Hook & thesis
Credo Technology is growing like a software winner trapped in a hardware shell. The company just reported revenue of $407M with roughly 201% year-over-year growth and blistering gross margins near 68.5%. Those are not startup numerics - they are enterprise-scale economics being delivered by a manufacturer of Active Electrical Cables (AECs), SerDes chiplets and connectivity silicon that hyperscalers need now to scale AI infrastructure.
Market skeptics point to customer concentration and a headline valuation that looks rich on traditional multiples. That criticism is fair. But the setup I like: the company is already monetizing the hyperscaler capex wave, the products have a structural reliability and power-efficiency advantage versus fiber alternatives, and the business is turning sales into free cash flow. I recommend a tactical long with clear entry, stop and target, sized to respect the valuation risk while leaning into a high-probability growth runway.
Why the market should care - business explained
Credo builds the physical plumbing that links GPUs and other accelerators inside the modern AI data center. Its Active Electrical Cables and SerDes chiplets are engineered for ultra-low latency, high reliability and lower power consumption compared with many fiber solutions. For hyperscalers building dense GPU clusters, those characteristics directly translate into higher usable throughput per rack and lower operating costs.
That matters because hyperscaler AI capex is not a vague tailwind - it is a concentrated, high-dollar market. Credo reported revenue of $407.01M in the quarter and provided guidance of $425M to $435M for the following quarter. Those numbers represent a business already in hypergrowth mode and converting sales into attractive margins; adjusted EPS for the quarter came in at $1.07, beating consensus, and free cash flow for the trailing period is notable at $283,694,000.
Numbers that support the thesis
- Revenue: $407.01M in the most recent reported quarter - roughly 201% YoY growth.
- Gross margins: ~68.5%, which is high for a hardware vendor and hints at differentiated technology and pricing power.
- Guidance: management is targeting $425M-$435M next quarter, implying continued sequential strength.
- Market cap and multiples: market cap is approximately $21.6B with P/E near mid-60s and price-to-sales around 20x; enterprise value is about $20.49B and EV/Sales sits near 19x.

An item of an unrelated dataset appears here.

Crystal  Symmetry  System  Functional  ρ(300 K) [μΩ-cm]  lab value
BaZn  P4/mmm  with the lattice vectors of BaMg  GGA-PBEsol  44.8  -
Ta2AlC MAX phase  P6_3/mmc  -  GGA-PBEsol  13.1  resistivity 25.6 μΩ cm (ceramic)
SrAg5  F-43m  on the lattice of LaAg5  GGA-PBEsol  15.1  -
Ag  Fm-3m  +1.6% uniaxial strain along [111]  r²SCAN  1.8  unstrained Ag (cubic, Fm-3m): resistivity 1.59 μΩ cm (293 K)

- Capital generation: free cash flow is $283.7M, and the company operates with a large current ratio (10.82) and quick ratio (9.56), indicating a strong liquidity profile to fund product ramps.
Valuation framing
On headline multiples the stock is expensive: P/E in the low-to-mid 60s and P/S near 20x reads like long-term growth is baked in. That is true - the market is pricing a lot of growth. But the comparison must be qualitative: Credo is not a commodity cable maker. It sells performance-differentiated products into a market where a single hyperscaler purchase order can be many multiples of what a typical enterprise spends.
If Credo sustains ~50%+ YoY growth into FY2027 (management has guided for 50%+), the current multiple compresses quickly as sales scale and FCF expands. The enterprise value of about $20.49B versus the current sales run-rate suggests the market expects both rapid growth and execution perfection; my thesis is that execution will be good enough to justify a higher absolute share price even if multiples normalize modestly from today’s peak levels.
Catalysts
- Sequential beats on revenue and EPS - continued top-line upside (next quarter guidance raise) would force multiple re-rates.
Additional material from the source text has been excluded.